WORK INSTRUCTION ▸
In the Datomic chat log, how many datoms does val_waeselynck say BandSquare's database has?

*** TEXT PASSAGE ***

Fork me on GitHub
#datomic
<
2018-04-25
>
cjohansen05:04:01

@rboyd in project.clj:

cjohansen05:04:05

:repositories {“” {:url “”
                                   :username [:gpg :env/datomic_username]
                                   :password [:gpg :env/datomic_password]}}

👏 4
cjohansen05:04:33

then set DATOMIC_USERNAME and DATOMIC_PASSWORD in your CircleCI environment variables

cjohansen05:04:32

(Build settings -> environment variables)

val_waeselynck10:04:58

For those who worry about GDPR: this Gist demonstrates an alternative to Excision for erasing data from Datomic. Hope this helps, feedback welcome. https://gist.github.com/vvvvalvalval/6e1888995fe1a90722818eefae49beaf

👍 4
😞 8
octahedrion15:04:07

count me among those worried

val_waeselynck15:04:42

@octo221 I take it you are not happy with this solution?

octahedrion15:04:56

it's at least a solution

4
octahedrion15:04:01

but I don't understand why cloud doesn't support excision since it's such an important feature

octahedrion15:04:15

given that on-prem does

val_waeselynck15:04:59

Neither do I. I will soon publish an article which should help alleviate the lack of Excision on Cloud.

octahedrion15:04:24

have you thought about the possibility of using multiple DBs as an alternative too ?

octahedrion15:04:36

a db per user

val_waeselynck15:04:48

No, my approach is rather a complementary mutable KV store, turns out you can get a loooong way with that.

octahedrion15:04:53

oh wait i just saw another thead on that!@

octahedrion15:04:10

hmm i want datomic only

robert-stuttaford10:04:28

@val_waeselynck what’s the biggest database you’ve used this on?

val_waeselynck10:04:57

@robert-stuttaford BandSquare's, about 500k txes and 37M datoms, took about 4 hours to complete on dev storage on my local machine (note that this does not mean 4 hours of downtime).

val_waeselynck10:04:44

Note that pipelining could theoretically used to speed things up (as soon as you're confident there won't be errors), but I could not get it to work. Unfortunately, I suspect this is a Datomic concurrency bug, but have not worked yet though a minimal repro.

robert-stuttaford10:04:54

i think it’s important to mention the implications on your gist, @val_waeselynck that this is a much slower process than excision - similar to replacing an engine in a car, rather than removing a tiny piece while it’s driving

robert-stuttaford10:04:16

i wonder how long it’d take to process our 72,891,554 txes

val_waeselynck14:04:54

From my measurements, you probably won't do better than 30k tx/min

dominicm12:04:29

Why do this, if it's slower than excision?

*** End of TEXT PASSAGE ***
*** SUPPLIED ENTRIES ***

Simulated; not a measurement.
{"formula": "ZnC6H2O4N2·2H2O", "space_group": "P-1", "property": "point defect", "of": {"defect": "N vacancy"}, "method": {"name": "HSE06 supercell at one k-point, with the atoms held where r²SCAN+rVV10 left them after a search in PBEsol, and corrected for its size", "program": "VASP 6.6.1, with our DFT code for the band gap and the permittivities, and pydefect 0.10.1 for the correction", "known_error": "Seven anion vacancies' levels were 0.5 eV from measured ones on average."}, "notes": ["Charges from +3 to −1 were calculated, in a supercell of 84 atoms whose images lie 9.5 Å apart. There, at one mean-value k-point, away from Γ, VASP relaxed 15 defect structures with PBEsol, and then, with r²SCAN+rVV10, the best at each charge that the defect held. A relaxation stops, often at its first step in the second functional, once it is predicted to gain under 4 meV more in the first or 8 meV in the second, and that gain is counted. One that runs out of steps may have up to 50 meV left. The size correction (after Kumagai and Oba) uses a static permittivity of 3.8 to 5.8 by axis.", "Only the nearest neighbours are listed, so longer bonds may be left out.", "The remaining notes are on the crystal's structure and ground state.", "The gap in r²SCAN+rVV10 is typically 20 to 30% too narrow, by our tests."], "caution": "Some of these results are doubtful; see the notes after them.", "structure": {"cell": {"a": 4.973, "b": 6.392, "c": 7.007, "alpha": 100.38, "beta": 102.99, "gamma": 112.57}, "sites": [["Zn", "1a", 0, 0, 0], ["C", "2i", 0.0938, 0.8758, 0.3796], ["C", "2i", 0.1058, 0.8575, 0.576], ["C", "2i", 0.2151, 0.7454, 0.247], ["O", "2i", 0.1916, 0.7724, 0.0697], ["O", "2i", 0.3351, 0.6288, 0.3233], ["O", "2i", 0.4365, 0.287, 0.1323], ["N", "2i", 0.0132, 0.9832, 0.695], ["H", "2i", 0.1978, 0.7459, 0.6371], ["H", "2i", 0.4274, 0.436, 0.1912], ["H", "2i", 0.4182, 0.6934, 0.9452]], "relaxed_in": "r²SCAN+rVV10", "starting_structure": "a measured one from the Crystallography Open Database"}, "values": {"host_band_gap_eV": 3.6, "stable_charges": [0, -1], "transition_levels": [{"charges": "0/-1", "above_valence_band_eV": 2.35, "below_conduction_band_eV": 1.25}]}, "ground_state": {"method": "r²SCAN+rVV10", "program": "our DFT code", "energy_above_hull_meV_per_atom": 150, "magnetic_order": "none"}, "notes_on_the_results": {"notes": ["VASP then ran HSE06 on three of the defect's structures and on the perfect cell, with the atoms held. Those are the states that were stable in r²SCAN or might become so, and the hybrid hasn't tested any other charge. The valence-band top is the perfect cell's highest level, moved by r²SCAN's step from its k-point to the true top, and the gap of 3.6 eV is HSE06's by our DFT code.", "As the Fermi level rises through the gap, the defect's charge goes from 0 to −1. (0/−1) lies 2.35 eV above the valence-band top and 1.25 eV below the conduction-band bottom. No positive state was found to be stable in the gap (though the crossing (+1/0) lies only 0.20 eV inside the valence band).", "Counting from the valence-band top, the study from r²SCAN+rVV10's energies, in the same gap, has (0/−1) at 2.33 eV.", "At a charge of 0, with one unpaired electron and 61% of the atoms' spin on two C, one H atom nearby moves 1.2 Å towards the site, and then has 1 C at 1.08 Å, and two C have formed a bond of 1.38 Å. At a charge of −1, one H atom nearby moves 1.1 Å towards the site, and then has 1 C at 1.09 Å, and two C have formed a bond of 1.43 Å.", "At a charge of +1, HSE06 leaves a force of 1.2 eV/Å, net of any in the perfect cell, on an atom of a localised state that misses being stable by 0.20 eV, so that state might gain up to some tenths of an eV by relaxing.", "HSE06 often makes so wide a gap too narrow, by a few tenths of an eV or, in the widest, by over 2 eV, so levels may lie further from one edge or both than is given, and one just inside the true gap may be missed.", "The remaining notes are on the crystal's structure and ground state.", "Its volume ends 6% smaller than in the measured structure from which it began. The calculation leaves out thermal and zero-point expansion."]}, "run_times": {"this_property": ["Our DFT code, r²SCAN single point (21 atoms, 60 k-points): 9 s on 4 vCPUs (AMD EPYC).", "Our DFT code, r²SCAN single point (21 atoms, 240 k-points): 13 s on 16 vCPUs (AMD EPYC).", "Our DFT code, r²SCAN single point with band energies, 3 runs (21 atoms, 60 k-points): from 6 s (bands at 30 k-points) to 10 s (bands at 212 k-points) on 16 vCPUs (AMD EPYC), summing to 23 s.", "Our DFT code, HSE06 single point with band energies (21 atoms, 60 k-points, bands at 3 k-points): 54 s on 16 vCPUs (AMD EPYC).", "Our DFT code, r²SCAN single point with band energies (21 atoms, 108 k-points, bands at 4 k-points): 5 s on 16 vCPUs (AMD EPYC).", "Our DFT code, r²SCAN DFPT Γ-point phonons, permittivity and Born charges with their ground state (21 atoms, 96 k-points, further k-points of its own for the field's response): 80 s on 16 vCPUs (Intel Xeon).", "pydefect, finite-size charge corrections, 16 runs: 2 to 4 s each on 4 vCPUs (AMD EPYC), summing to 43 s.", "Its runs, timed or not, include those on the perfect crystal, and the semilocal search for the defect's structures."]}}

*** End of SUPPLIED ENTRIES ***
*** SUPPLIED ENTRIES ***

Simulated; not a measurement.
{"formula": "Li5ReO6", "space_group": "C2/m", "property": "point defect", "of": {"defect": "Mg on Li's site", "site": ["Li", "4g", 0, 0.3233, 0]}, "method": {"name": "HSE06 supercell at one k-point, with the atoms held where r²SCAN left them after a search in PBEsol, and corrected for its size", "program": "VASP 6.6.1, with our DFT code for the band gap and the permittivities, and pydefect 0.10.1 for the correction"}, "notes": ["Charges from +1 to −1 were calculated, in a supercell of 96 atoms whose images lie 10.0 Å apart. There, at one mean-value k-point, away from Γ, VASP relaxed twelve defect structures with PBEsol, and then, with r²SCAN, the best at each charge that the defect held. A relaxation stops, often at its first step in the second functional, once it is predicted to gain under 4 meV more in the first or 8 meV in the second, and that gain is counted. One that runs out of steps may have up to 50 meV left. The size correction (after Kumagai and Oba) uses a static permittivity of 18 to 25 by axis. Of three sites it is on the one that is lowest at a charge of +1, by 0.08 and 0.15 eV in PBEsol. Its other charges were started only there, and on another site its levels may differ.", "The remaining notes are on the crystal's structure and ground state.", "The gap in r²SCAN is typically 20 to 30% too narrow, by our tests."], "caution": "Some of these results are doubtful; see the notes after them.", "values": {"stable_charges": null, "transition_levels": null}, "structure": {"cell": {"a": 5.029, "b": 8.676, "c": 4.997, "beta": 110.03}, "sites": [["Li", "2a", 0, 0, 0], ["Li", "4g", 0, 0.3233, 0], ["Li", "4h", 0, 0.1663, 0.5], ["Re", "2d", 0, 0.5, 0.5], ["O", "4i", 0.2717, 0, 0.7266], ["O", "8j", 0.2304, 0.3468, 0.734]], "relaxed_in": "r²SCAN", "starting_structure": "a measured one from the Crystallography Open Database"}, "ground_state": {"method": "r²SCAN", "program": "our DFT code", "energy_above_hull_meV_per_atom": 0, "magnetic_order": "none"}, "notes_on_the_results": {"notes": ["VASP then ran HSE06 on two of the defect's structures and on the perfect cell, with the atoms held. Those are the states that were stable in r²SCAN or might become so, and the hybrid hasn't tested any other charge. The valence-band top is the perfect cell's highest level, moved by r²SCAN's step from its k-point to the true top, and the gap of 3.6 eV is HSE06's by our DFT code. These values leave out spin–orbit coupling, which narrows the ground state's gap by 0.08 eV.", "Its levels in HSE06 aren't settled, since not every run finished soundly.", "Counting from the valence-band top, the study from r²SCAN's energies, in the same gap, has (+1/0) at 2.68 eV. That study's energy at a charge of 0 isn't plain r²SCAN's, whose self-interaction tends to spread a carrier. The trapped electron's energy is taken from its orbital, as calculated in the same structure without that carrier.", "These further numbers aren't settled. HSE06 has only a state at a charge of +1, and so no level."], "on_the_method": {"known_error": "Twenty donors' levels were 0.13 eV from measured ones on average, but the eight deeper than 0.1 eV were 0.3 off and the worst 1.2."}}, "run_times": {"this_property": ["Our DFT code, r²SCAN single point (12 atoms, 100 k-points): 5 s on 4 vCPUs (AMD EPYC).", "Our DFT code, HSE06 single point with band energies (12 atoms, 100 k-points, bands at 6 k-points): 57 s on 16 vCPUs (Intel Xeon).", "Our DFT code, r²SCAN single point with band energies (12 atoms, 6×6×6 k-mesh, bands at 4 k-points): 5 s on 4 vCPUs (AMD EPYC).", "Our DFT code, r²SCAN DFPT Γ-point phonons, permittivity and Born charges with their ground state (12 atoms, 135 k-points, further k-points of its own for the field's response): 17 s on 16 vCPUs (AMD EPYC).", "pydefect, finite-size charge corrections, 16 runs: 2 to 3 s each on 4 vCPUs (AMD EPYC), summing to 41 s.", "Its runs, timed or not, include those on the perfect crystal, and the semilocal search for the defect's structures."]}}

*** End of SUPPLIED ENTRIES ***
*** SUPPLIED ENTRIES ***

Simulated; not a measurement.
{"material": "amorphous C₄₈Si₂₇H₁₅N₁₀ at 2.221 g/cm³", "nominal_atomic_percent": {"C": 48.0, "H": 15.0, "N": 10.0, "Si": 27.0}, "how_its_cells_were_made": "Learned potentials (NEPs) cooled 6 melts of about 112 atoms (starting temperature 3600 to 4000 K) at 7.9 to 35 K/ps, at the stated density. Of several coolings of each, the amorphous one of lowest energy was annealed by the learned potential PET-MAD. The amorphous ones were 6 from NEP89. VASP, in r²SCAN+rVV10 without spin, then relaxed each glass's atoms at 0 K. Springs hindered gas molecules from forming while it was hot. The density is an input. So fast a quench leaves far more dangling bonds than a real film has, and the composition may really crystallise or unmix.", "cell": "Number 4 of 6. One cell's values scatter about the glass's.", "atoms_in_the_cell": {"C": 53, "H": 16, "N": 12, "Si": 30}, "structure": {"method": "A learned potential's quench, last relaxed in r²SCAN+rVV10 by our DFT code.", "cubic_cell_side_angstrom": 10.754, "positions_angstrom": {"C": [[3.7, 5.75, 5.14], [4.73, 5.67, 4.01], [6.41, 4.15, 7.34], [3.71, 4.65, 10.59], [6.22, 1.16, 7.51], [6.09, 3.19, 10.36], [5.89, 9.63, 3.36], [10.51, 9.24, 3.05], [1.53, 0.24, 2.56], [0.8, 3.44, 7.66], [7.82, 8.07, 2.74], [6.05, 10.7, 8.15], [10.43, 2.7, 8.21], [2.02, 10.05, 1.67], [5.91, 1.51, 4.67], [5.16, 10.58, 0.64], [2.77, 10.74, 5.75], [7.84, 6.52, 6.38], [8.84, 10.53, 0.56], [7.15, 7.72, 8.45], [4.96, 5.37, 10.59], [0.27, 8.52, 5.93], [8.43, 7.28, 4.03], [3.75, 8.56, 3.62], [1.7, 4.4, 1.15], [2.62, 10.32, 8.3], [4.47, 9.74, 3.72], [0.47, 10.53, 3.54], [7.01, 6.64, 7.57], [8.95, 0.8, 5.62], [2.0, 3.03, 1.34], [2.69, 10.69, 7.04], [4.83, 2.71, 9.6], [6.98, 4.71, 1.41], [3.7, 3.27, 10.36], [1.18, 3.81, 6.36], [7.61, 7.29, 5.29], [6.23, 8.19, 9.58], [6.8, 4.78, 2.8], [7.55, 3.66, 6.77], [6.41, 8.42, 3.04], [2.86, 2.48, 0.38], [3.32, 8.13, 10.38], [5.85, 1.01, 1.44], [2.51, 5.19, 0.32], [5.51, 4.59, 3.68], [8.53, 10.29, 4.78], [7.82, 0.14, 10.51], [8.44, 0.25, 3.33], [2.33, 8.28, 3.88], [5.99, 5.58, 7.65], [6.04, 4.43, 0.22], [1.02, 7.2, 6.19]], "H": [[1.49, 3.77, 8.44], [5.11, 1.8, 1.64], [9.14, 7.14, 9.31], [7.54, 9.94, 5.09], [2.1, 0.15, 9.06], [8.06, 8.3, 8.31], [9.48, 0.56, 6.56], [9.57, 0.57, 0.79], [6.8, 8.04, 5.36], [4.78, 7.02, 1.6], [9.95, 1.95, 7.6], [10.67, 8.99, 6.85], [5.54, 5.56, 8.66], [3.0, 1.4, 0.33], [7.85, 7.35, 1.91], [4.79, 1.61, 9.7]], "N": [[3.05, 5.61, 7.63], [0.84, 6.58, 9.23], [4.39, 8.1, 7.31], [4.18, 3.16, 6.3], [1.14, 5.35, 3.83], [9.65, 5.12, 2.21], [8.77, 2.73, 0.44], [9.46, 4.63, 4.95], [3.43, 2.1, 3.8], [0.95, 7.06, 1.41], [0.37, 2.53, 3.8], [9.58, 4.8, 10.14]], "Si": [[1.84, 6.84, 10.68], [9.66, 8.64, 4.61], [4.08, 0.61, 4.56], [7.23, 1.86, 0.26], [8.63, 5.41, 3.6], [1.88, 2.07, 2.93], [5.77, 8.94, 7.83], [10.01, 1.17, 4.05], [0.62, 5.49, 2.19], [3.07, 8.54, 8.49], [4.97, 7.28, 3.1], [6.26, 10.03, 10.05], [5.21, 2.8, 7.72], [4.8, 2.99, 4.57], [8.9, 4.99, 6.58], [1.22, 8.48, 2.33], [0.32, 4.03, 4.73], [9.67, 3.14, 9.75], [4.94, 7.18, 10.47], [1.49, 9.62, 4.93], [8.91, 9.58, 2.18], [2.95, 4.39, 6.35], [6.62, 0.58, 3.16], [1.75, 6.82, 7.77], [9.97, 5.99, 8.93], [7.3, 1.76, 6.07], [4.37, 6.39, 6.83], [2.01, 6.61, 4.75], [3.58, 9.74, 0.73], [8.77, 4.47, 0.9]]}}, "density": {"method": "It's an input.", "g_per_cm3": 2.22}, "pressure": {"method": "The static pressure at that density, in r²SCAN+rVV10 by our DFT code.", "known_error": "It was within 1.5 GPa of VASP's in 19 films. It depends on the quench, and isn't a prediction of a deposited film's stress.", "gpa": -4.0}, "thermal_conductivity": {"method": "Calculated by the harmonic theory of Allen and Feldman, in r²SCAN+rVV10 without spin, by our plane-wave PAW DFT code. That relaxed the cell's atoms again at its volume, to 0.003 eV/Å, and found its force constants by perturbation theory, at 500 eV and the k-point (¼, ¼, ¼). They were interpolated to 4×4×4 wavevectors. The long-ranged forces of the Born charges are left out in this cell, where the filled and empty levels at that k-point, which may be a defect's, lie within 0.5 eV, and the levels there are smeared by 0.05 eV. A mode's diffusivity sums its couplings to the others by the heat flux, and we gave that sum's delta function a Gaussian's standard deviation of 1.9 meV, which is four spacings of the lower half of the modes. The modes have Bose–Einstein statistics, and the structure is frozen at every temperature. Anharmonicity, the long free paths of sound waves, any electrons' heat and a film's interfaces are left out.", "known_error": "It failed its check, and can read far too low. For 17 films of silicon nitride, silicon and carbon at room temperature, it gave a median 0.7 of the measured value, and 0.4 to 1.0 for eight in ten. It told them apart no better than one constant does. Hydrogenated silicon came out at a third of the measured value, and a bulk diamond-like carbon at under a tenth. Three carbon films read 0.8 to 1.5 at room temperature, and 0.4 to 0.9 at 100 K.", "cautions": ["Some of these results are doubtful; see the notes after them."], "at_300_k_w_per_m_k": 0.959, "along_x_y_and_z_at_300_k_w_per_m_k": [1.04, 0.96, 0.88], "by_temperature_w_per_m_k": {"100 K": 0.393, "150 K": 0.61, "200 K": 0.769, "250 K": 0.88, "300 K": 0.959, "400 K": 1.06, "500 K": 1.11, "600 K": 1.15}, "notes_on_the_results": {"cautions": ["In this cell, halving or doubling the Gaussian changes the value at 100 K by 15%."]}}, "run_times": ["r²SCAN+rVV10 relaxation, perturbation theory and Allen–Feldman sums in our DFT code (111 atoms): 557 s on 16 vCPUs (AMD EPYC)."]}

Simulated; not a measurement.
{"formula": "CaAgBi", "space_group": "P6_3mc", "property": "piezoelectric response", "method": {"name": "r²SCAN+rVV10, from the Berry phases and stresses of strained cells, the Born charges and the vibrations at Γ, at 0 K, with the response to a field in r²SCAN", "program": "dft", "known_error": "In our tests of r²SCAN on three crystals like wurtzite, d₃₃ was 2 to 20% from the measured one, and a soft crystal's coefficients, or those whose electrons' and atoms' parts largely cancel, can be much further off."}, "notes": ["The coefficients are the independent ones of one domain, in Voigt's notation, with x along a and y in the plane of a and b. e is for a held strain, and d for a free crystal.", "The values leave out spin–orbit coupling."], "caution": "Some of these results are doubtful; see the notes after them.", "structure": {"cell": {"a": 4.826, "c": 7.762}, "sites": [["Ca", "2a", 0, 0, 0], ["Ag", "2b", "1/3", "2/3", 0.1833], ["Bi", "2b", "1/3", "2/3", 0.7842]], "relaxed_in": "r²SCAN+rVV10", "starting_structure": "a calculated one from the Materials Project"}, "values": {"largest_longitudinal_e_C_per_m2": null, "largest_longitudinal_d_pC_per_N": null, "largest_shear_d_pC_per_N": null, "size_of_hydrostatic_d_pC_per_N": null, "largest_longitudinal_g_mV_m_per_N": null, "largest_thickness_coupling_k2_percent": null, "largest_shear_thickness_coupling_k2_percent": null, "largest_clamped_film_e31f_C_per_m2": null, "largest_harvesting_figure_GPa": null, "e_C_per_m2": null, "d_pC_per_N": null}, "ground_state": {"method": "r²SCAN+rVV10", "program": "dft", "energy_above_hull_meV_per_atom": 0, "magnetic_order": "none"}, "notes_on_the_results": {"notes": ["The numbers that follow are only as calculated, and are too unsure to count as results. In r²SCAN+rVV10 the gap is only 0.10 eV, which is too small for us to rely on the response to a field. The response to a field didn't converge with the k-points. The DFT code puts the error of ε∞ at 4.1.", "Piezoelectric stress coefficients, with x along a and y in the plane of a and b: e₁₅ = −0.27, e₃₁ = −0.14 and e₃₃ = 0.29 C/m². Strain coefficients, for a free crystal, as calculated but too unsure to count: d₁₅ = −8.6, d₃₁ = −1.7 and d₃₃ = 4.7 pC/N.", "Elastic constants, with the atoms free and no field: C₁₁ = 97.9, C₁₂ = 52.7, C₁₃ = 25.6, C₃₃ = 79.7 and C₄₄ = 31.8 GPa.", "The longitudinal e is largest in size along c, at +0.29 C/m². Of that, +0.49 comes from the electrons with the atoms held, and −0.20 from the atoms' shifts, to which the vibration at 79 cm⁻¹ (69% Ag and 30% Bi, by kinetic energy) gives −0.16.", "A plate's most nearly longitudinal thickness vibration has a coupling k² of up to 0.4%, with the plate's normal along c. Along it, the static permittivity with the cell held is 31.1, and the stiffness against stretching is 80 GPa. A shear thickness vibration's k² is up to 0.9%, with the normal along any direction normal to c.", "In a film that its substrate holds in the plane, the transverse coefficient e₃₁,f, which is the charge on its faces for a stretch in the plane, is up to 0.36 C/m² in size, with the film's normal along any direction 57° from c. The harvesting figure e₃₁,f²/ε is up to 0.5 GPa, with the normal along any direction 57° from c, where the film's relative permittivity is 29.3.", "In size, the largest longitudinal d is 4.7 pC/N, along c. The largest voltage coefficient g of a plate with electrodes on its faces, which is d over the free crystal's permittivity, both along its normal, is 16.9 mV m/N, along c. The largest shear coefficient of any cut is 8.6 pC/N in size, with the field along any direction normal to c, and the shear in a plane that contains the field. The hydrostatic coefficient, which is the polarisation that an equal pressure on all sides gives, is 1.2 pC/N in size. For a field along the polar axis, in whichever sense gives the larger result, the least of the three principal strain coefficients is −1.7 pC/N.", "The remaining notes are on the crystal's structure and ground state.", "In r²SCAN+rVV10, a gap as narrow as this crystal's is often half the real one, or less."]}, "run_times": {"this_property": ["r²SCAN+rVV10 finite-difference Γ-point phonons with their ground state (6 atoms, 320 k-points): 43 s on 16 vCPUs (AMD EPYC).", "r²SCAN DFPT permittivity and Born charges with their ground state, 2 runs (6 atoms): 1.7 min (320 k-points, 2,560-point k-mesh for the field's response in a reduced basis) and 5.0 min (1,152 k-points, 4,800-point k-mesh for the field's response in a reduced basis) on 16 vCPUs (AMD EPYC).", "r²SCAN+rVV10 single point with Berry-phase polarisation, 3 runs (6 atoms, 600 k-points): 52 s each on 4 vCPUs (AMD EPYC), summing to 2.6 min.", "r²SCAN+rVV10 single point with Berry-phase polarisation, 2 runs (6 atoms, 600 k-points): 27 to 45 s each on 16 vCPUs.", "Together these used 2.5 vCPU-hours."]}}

*** End of SUPPLIED ENTRIES ***

THE COMPLETED TASK ▸
About 37M datoms.